● EXERCISE DESCRIPTION
Copy exactly the lines of the material below that run from the one containing "trigonal BaCa2MgSi2O8 &" through the one containing "tetragonal Tl2Cd5Se8 &". Copy no other lines.

● EXTRACTED DATA

Calculated properties

[r²SCAN+rVV10] KBr2Cl in Pnma: ΔH_f = -1.14 eV/atom
[r²SCAN+rVV10] C6CaLi2P in P3m1, trigonal: spectral width of the transparent region above the lowest plasmon frequency = 0.00 eV, energy width of the hyperbolic regime = 1.38 eV, chroma in the L*a*b* color space = 10, CIE 1976 lightness (L*) = 44, a* = 9, CIE 1976 colour parameter b* = -5
[r²SCAN+rVV10] CCa2N3Ni in P4/mbm, tetragonal: ΔH_f = -0.67 eV/atom
[r²SCAN+rVV10] CuSbBr in R-3m: magnetic moment per atom = 0.00 μB per atom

In the lab, bulk NbN (Fm-3m) shows a band gap of 0 eV (a metal, no gap). According to DFT-r2SCAN, the (110) surface of zinc-blende NbN (space group F-43m) (10.1 Å film) has a calculated bandgap energy of 0.00 eV.
According to PBE+U, the (11-20) AlCoO3 surface (space group R-3) (7.2 Å slab) has an electron affinity (EA) of 5.55 eV.
At the DFT-HSE06 level, the (11-20) AlInPAs surface (space group R3m) (10.3 Å slab) shows a calculated bandgap energy of 1.52 eV.
At the DFT-PBE level, Ti2HfN3 (space group P-3m1) shows a volume of 10.3 Å3/atom.
According to DFT-PBEsol, the (10-10) Pd6GeSi2 surface (space group P-62m) (11.3 Å slab) has a surface energy σ of 1.70 J m⁻².
At the DFT (LDA) level, the (11-20) ordered Ga0.25Al0.75As surface (space group R3m) (4.0 Å slab) shows a surface energy σ of 0.73 J m⁻².
At the DFT-PBEsol level, the (110) KCsSe surface (space group F-43m) (8.5 Å slab) shows a surface energy σ of 0.20 J m⁻².
At the DFT-PBEsol level, the (11-20) NiPdCo2 surface (space group R-3m) (6.4 Å slab) shows a D(E) averaged from about 0.2 eV below to about 0.2 eV above EF of 1.313 states/eV per atom, a degree of spin polarisation around EF of -64.58 % and a highest spin magnetic moment among all atomic sites of 1.894 μ_B.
Computed values

Compound & Symmetry & Theory & Density [g cm⁻³] & DOS(E_F) [per eV per atom] \\
\hline
LaFe2O5 & Pbam & r2SCAN+U & 5.60 & 0.183 \\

Crystal & Symmetry & Case & Theory & Remark & Result & measured \\
\hline
half-Heusler NbRuSb & F-43m & (111) surface & r²SCAN & may be polar & surface energy per unit area 1.98 J/m² & - \\
full-Heusler Fe2VSi & - & - & r²SCAN & - & mean atomic volume 11.2 Å^3/atom & volume = 11.15 Å³/atom (diffraction) \\
orthorhombic ordered PbZr0.2Ti0.8O3 & No. 35 & - & HSE06 & - & magnetic moment per atom 0.00 μB/atom & - \\
tetragonal Rb2ZnSnTe4 & No. 121 & - & HSE06 & - & calculated smallest direct band-gap energy E_g,dir 1.81 eV & - \\
tetragonal magnesium germanium phosphide & No. 122 & bands: hse06, direction: fastest, kelvin: 300, field: 100, length: 50, screening: 0.0169, height: 0.09 & ensemble Monte Carlo (on r2SCAN's valleys corrected by HSE06, with an input set by hand) & with an input chosen by hand & maximum of the electron velocity–field curve 0.50 10⁷ cm/s; field required for 90% of maximum electron velocity 43 kV/cm; drop in electron drift velocity from its peak to its value at twice the peak field 3 %; electron drift velocity v_d at E = 100 kV/cm 0.50 10⁷ cm/s; average electron energy at 100 kV/cm 0.099 eV; electron ⟨v⟩ over the first 50 nm travelled at F = 100 kV/cm 0.52 10⁷ cm/s & - \\
trigonal BaCa2MgSi2O8 & No. 147 & (0001) slab & r²SCAN & - & surface energy per unit area 1.07 J/m² & - \\
tetragonal Tl2Cd5Se8 & No. 119 & (112) slab & r2SCAN+rVV10 & - & surface energy per unit area 0.43 J/m² & - \\
tetragonal Ag2BeSiSe4 & No. 82 & - & r2SCAN+rVV10 & - & formation enthalpy -0.47 eV/atom & - \\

{"formula": "monoclinic CsBiO2", "sg": "C2/c", "xc": "r2SCAN+rVV10", "net spin moment [μB per atom]": 0.0}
Computed values

Within HSE03, Ga2NBr (#187) is found to have a calculated electronic band gap of 0.95 eV.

- bare Co(0001), ordered monolayer of the sulfonic acid C4H10O3S (R-SO3H → RSO3* + ½ H2, R = butyl), 3.81 molecules per nm², 1 per cell: r2SCAN+rVV10 on rev-vdW-DF2 geometries (remark: not checked against measurements; uncertain by about 0.2 μB) Δμ_spin of the ferromagnetic slab (coated − uncoated) 0.4 μB per molecule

Calculated properties

* RbTaOCl$_4$ [P2/c, No. 13]: a symmetry test for piezoelectricity magnitude of the longitudinal piezoelectric coefficient d$_{33}$ along c 0.0 pC/N, max. k_t² 0.0 %, maximum longitudinal piezoelectric strain coefficient 0.0 pC/N, e$_{33}$,max 0.00 C/m², maximum effective transverse piezoelectric coefficient e$_{31}$,f 0.00 C/m², piezoelectric voltage coefficient g$_{33}$ along the direction of its maximum 0 mV m/N
* LiMgPS$_4$ [I-4, No. 82]: r²SCAN, for one domain at 0 K magnitude of the longitudinal piezoelectric coefficient d$_{33}$ along c 0.0 pC/N
* LiTaO$_2$ [P6$_3$/mmc, No. 194]: a symmetry test for piezoelectricity magnitude of the longitudinal piezoelectric coefficient d$_{33}$ along c 0.0 pC/N, max. k_t² 0.0 %, maximum longitudinal piezoelectric strain coefficient 0.0 pC/N, e$_{33}$,max 0.00 C/m², maximum effective transverse piezoelectric coefficient e$_{31}$,f 0.00 C/m², piezoelectric voltage coefficient g$_{33}$ along the direction of its maximum 0 mV m/N
* Ca2MgGaN3 [Cm]: LDA, for one domain at 0 K magnitude of the longitudinal piezoelectric coefficient d$_{33}$ along c 0.9 pC/N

With rev-vdW-DF2, we obtain for RuF5* → RuF4* + F* on Ru/Si-terminated RuSi(110) with the CsCl structure a transition-state Ru–F bond length for the bond being broken of 2.70 Å, an abs(ν_imag) at the TS, rigid slab of 69 1/cm, a q_ads(TS), net Bader charge of -2.08 e and a zero-point energy contribution to the forward activation barrier of 0.03 eV.
With rev-vdW-DF2, we obtain for the reaction RuF5* → RuF4* + F* on Ru(0001) a transition-state Ru–F bond length for the bond being broken of 2.68 Å, an abs(ν_imag) at the TS, rigid slab of 129 1/cm, a q_ads(TS), net Bader charge of -1.57 e and a zero-point energy contribution to the forward activation barrier of -0.03 eV.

Simulation summary

We ran rev-vdW-DF2 on r2SCAN+rVV10 geometries on the reaction Si-O + H2O → Si-OH + H-O of one molecule with one Si-O bond in low-density SiO2 glass (for one representative 1.63 Å Si–O bond, attacked Si coordinated by 4 O, leaving O by 2 Si, Si–O–Si angle 127°) (remark: not checked against measurements; the glass is a bond-switching model) and found that its insertion energy of the intact molecule from the gas phase to a site beside the bond in the empty glass is -0.43 eV. When HfCl4 adsorbed on a full inhibitor layer of 1,2,4-triazole (bound by triazole → C2H2N3* + ½ H2; 5.4 per nm²) on bare Cu(111) surface (1.48 nm² surface unit cell) is calculated with r2SCAN+rVV10 (remark: not checked against measurements), the energy change on adsorption of the intact molecule (negative if bound) is -1.67 eV. We ran r²SCAN on Ru adsorbed on Al-terminated NiAl(100) (CsCl structure, one adatom per cell) (131 Å² surface supercell) and found that its average interfacial Al-Ru bond length (added atoms to substrate) is 2.42 angstrom and its average interfacial Ni-Ru bond length (added atoms to substrate) is 2.97 angstrom. We ran r2SCAN-D4//ωB97X-D3(BJ) on the reaction PO(OH)2(g) → P(OH)2(g) + O(g) (remark: not checked against measurements) and found that its bond dissociation energy (BDE) at 0 K is 5.59 eV. We ran scalar-relativistic MP2 on the potassium–technetium neutral-atom pair in isolation (pair energy minus the sum of the isolated-atom energies, lowest state found) (remark: not checked against measurements) and found that its interaction energy at a separation of 2.2 Å is 1.343 eV. When MoOCl4 on amorphous HfO2 with 6.7 OH/nm² (coverage 0.84 per nm², reacted: split into MoOCl3 (on O) and Cl (on Hf), 1 Mo-Cl bond opened) is calculated with RPBE-D3//r2SCAN+rVV10 (remark: not checked against measurements; one small patch, and a learned potential made the glass; other products may be lower), the energy of reactive adsorption from the gas phase, negative for exothermic adsorption is -1.92 eV. We ran PBEsol on r2SCAN+rVV10 geometries on a (100)-oriented freestanding β-Ga2O3 (C2/m) film 6 cation layers thick (indexed on a 12.2 × 3.0 × 5.8 Å cell, 2×1 cell, with 2 × (O replaced by NH) on each face per 35 Å² cell) (remark: not checked against measurements; sensitive to the arrangement of H) and found that its absolute value of the vacuum-level discontinuity across the film is 0.00 eV. We ran r²SCAN on a Zn atom (bonded to 4 O; 3.90 Å from the defect) (the higher in shift of 2 such) at interstitial H (charge -1; as H on metal; nearest metals Zn at 1.6 Å, Zn at 1.7 Å, Zn at 2.4 Å, Zn at 2.6 Å and Zn at 3.1 Å) in amorphous In-Zn mixed oxide with a molar In-to-Zn ratio of 1:5 (remark: not checked against measurements; a learned potential made the glass; usually not the lowest form at this charge; without the cell's charged background, about 0.2 eV higher per unit of positive charge; with the core hole its sign may differ) and found that its initial-state zinc 1s core-electron binding energy minus its mean value in the film without defects is 0.14 eV and its change in the atom's initial-state Zn 1s binding energy on introducing the defect is -0.15 eV.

● ANSWER SECTION
trigonal BaCa2MgSi2O8 & No. 147 & (0001) slab & r²SCAN & - & surface energy per unit area 1.07 J/m² & - \\
tetragonal Tl2Cd5Se8 & No. 119 & (112) slab & r2SCAN+rVV10 & - & surface energy per unit area 0.43 J/m² & - \\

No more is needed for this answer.